Ohio Wesleyan University continues to offer unrivaled opportunities as being one of three schools in Ohio that bring together students and alumni for its biannual cast iron pour.
The cast iron event is the result of weeks of preparation and camaraderie between current OWU students, alumni and experienced metal-smiths.
OWU sculpture professor Jon Quick heads the iron pour and has been working on it’s development since its inception.
“The process is fascinating, there’s always more information you can learn about it and there’s a lot you can get from other schools when you go to different places and conferences. The body of information is just so immense, it’s always an adventure,” Quick said.
For both sculpture and 3D classes, the better part of a semester is spent preparing for the pour. Students are taught the process of mold making whether it be with sand or ceramic shell.
The process of making a mold requires an object or form to occupy a space in the mold before it’s coated in sand or ceramic shell. In the case of sand molds, once the sand hardens it’s split in two and the form in the middle is taken out leaving a negative space in the shape of the object.
The mold is put back together before cast iron is poured into the top, and after a short drying period, broken into two again to reveal the iron casting in the center.
The students that created molds are involved in every aspect of the process so as to experience creating your piece from start to finish.
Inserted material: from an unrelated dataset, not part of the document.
With r2SCAN+rVV10+SOC, we obtain for a neutral missing Pd atom (v_Pd) (site 5 of 7) in BiPd14Pt (Amm2) (32-atom cell) a density of states N(E) averaged over approximately E_F ± 0.4 eV of 1.387 states/eV per atom.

The body of work casted at the pour not only includes the work of students, but the work of graduates and professors as well.
After a six hour preparation period, the fuel and iron is added to the top of the furnace to begin the heating process. Once the furnace is up to temperature, pieces of iron and additional fuel are gradually added through the top. As the iron melts, it collects around a tap at the bottom of the furnace. When enough iron is melted, the tap is opened and the molten iron flows into a ladle to be poured into molds.
Westin Short, a 2019 OWU alum has joined the group of graduates who venture back to Haycock Hall to take part in the time honored tradition. As a part of the pour crew, Short handles the iron directly and is tasked with filling the molds.
“You get to control the iron, you are the one making the art. The artists themselves make the molds and create the form, but the one who pours the mold is actually the one who puts in the substance and creates the art itself, we put the actual being in the body of it,” Short said.
The culmination of time and effort put into each individual piece of art as well as the prep for this semester’s iron pour can be described perfectly as a well choreographed team-effort.
Junior sculpture student Mo Meehan says,“ It’s really cool that we’re using a scrap material, it’s a relatively low cost to the students but it’s cool foundry experience. It’s pretty unique and not found at most other institutions or art departments.”